Real Estate Investment Trusts have recently been one of the market's brightest sectors. Shortly before the Federal Reserve Open Market Committee's mid-June meeting to consider interest rate policy, the MSCI REIT Index had returned 8% for all of 2016 and a sparkling 16.49% during the previous 12 months, when the S&P 500 Index generated a comparatively meager 1.72%.
But what will happen to REITs after the Fed meets to decide future rates? REIT valuations are sensitive to rate trends. The funds invest in real estate projects financed with loans, the cost of which depends on interest rates. They also generate much of their return in the form of dividends, which tend to command lower valuations in rising rate environments.
But experts say REITs' future doesn't hinge on the outcome of a single Fed meeting. "A lot of people are focused on what the Fed may or may not do," says J. Scott Craig, who manages the Eaton Vance Real Estate Fund for Eaton Vance Management in Boston. "But real estate is a long-duration asset class. It's much more important what happens on the long end of the curve than on the short end of the curve. Like orders of magnitude more important."
Craig notes that the current forward curve for U.S. Treasuries, which is based on investor expectations for inflation and consumer behavior as well as Fed actions, implies that in 2021 the interest rate on 10-Year Treasuries will be about 2.25%. With 10-Year Treasury rates now just over just over 1.6%, this would be a modest increase in long-term rates, he says. "If that is what comes to pass, that's a very supportive backdrop for real estate valuations and for REIT valuations," Craig says.
Maintaining a long-term focus is also advised by Benjamin Sullivan, a certified financial planner at Palisades Hudson Financial Group in Austin, Texas. "One of the biggest mistakes investors make is trying to trade based on a very accurate prediction for which the market has already accounted," Sullivan adds. "While rising interest rates are predicted to be a drag on REIT returns, the REIT market is already very aware of this likely increase."
He says that REIT valuations will, however, likely react to the Fed's action or inaction, falling in the absence of a rate hike and climbing if the Fed opts do to nothing. But he adds that the reaction could be brief and may reverse itself.
If the Fed raises rates, that will be interpreted as an endorsement of the economy's strength, Sullivan says. "In a growing economy, improvements in real estate fundamentals, such as occupancy levels and rent growth, should help increase earnings in the industry and offset the drag of rate hikes," he says.
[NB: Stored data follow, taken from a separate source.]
First-principles data

(001)-oriented tetragonal AgCu₄ surface (P4/nmm, #129), thickness t = 17.1 Å; EAM (force field); γ_surf: 0.93 J/m2
Zr3In2Al (P4/mmm), (110) surface, 8.7 Å film; LDA (remark: doubtful: it includes the strain energy of another functional's geometry); γ_surf: 1.62 J/m2
trigonal MgAcReO₆ (P312, #149); r2SCAN; lattice parameter a: 5.238 Å; c lattice constant: 5.276 Å; ρ: 7.068 g/cc; ⟨dNN⟩: 1.975 Å; shortest interatomic contact: 1.886 Å
(111)-oriented cubic Fe₃As surface (Pm-3m, #221), thickness t = 6.2 Å; MS-B86bl; N(E) within ~0.2 eV of EF: 0.656 states/eV per atom; DOS spin polarization near EF: -5.26 %; largest local magnetic moment (spin contribution): 2.638 μB
orthorhombic HfIrRhNi (Pmmm, #47); r2SCAN; N(E) within ~0.4 eV of EF: 0.804 states/eV per atom
cubic K₂FeO₆I (Fm-3m, #225), neutral Fe-on-I antisite, 40-atom cell, chemical potentials of the pure elements; vdW-DF-cx (remark: not the ground state; doubtful: it includes the strain energy of another functional's geometry); formation energy: -2.76 eV
(010)-oriented monoclinic CsVCl₆ surface (C2/m, #12), thickness t = 13.8 Å; PET-OMAD-S (machine-learned potential); γ_surf: 0.04 J/m2
rhombohedral BaAu₂In (R-3m, #166); HSE06; N(E) within ~0.4 eV of EF: 0.462 states/eV per atom
(110)-oriented tetragonal TiIrO₄ surface (I4₁md, #109), thickness t = 4.6 Å; r2SCAN; ⟨dNN⟩: 1.840 Å; separation of the film's two opposite outermost atomic planes: 4.308 Å; shortest interatomic contact: 1.809 Å
Heusler MgNi2In (Fm-3m), (110) surface, 6.5 Å film; LDA; γ_surf: 1.64 J/m2
orthorhombic GaAlNAs (P222₁, #17), neutral Ga monovacancy, 32 atoms per supercell; r2SCAN+D3(BJ)-ATM; N(E) within ~0.4 eV of EF: 0.163 states/eV per atom
(110)-oriented cubic MnFeNiGa surface (F-43m, #216), thickness t = 6.0 Å; PBEsol+DMFT; largest long-lived d-shell local moment in the paramagnetic state: 3.549 μB; maximum instantaneous local moment of a d shell: 3.704 μB
tetragonal CsRbPdH₄ (P-4n2, #118); r2SCAN; Debye temperature ΘD from the average sound velocity: 146.8 K
hexagonal CaPt₃Ga₂ (P6/mmm, #191); HSE06 (remark: doubtful); N(E) within ~0.4 eV of EF: 0.187 states/eV per atom
(110)-oriented cubic InNiGe surface (F-43m, #216), thickness t = 10.4 Å; r2SCAN; ⟨dNN⟩: 2.516 Å; separation of the film's two opposite outermost atomic planes: 8.697 Å; shortest interatomic contact: 2.428 Å
orthorhombic Ba₂Ga₃Si (Fmmm, #69), neutral Ga monovacancy (site 1 of 2), 24-atom cell, chemical potentials of the pure elements; PBEsol; formation energy: 1.80 eV
tetragonal Ti₃Al (I4/mmm, #139), neutral Ti monovacancy (site 1 of 2), 36 atoms per supercell; HSE06; N(E) within ~0.4 eV of EF: 0.729 states/eV per atom
tetragonal YGeS (I4/mmm, #139); PET-OMat-S (machine-learned potential); elastic stiffness constant C44: 38.29 GPa; Hill-averaged Poisson ratio: 0.221; longitudinal acoustic velocity (polycrystalline average): 5.245 km/s; speed of sound (shear waves, polycrystal): 3.139 km/s; Debye temperature ΘD from the average sound velocity: 374.1 K
rhombohedral In₃Al₃PAs₅ (R3, #146), Sn incorporated on the Al sublattice (site 3 of 3), on 1 of 6 sublattice sites; LDA (remark: doubtful); M_tot per cell: 0.001 μB; largest local magnetic moment (spin contribution): 0.000 μB
monoclinic AgCu₇ (P2/m, #10), neutral Cu monovacancy (site 1 of 5), 32 atoms per supercell; r2SCAN+D4; N(E) within ~0.4 eV of EF: 0.279 states/eV per atom
triclinic BaBi₂F₁₂ (P-1, #2); rVV10 (remark: without LO-TO splitting); highest-frequency Γ mode without LO–TO splitting: 553 1/cm
trigonal Ge₃N₄ (P31c, #159), vanadium incorporated on the Ge sublattice (site 2 of 2), on 1 of 12 sublattice sites; SevenNet-l3i5 (machine-learned potential); ΔE_sub: -0.82 eV
TiMoReS₆, isolated sheet; LDA; N(E) within ~0.4 eV of EF: 0.197 states/eV per atom
Hf4Co7Ge3Si3 (R3m), neutral Hf vacancy (12-fold site), 34-atom cell; r2SCAN; N(E) within ~0.4 eV of EF: 0.425 states/eV per atom
orthorhombic Fe₂₅Ir₂ (Immm, #71), two dopants in close proximity; r2SCAN (remark: doubtful: it includes the strain energy of another functional's geometry); energy change ΔE on forming the pair from isolated defects: 0.110 eV
CuI, neutral I monovacancy in a sheet, 36 atoms per supercell; r2SCAN+D3(BJ)-ATM; ionization potential (IP): 5.08 eV
Pt3Ni (R-3m), (11-20) surface, 5.4 Å film; HSE06 (remark: doubtful: it includes the strain energy of another functional's geometry); γ_surf: 2.17 J/m2
cubic CdTe, Na incorporated on the Cd sublattice, on 1 of 16 sublattice sites; r2SCAN; lattice parameter a: 6.572 Å; ⟨dNN⟩ (dopant site, 4-fold coordination): 2.966 Å; per-atom volume change ΔV/V0: 0.656 %
L12 Pt₃In, W incorporated on the In sublattice, on 1 of 8 sublattice sites; AM05 (remark: doubtful: it includes the strain energy of another functional's geometry); ΔE_sub: -0.45 eV
BiIn2SbTe6 (Pm), sheet, 1 layer; rev-vdW-DF2 (remark: doubtful); electron affinity (EA): 4.91 eV
(10-10)-oriented hexagonal YNi₂In surface (P6₃/mmc, #194), thickness t = 11.3 Å; MACE-MPA-0 (machine-learned potential); γ_surf: 1.45 J/m2
tetragonal Li₂YLuPt₂Ge₂ (P-4m2, #115); ωB97X (remark: doubtful: it includes the strain energy of another functional's geometry); mixing energy relative to LiLuPtGe and LiYPtGe in the F-43m structure: 0.631 meV per atom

How about no Fed action? "If the Fed surprises markets and doesn't raise rates in the coming months, REIT prices could move higher," Sullivan says. "Last August, REIT indexes sharply declined as the market anticipated a rate hike, but REITs quickly rebounded when rates remained unchanged."
Sullivan suggests that investors who own REITs consider rebalancing to account for the asset class's market outperformance. "When REIT prices rise more than other parts of a portfolio, as they have done recently, this is a signal to reduce your stake to its original target percentage," he says.
Sullivan recommends most investors allocate about 7.5% of stock portfolios to REITs. The funds offer inflation protection and dividend returns but are particularly valued for their diversification attributes. As an alternative asset class, they tend to move independently of stocks and bonds, giving investors a hedge against broad declines in traditional asset classes.
Craig cautions against major moves into or out of REITs to try to profit from reaction to the Fed meeting. "It's not an approach that I use in my own fund, and it's frankly not an approach that I recommend," he says. "So many people have been so wrong already on what the Fed will or won't do. For example, three or four months ago people were expecting bigger and faster increases this year than we now think is likely. For those who were confident in that view and placed big bets, they've just lost out."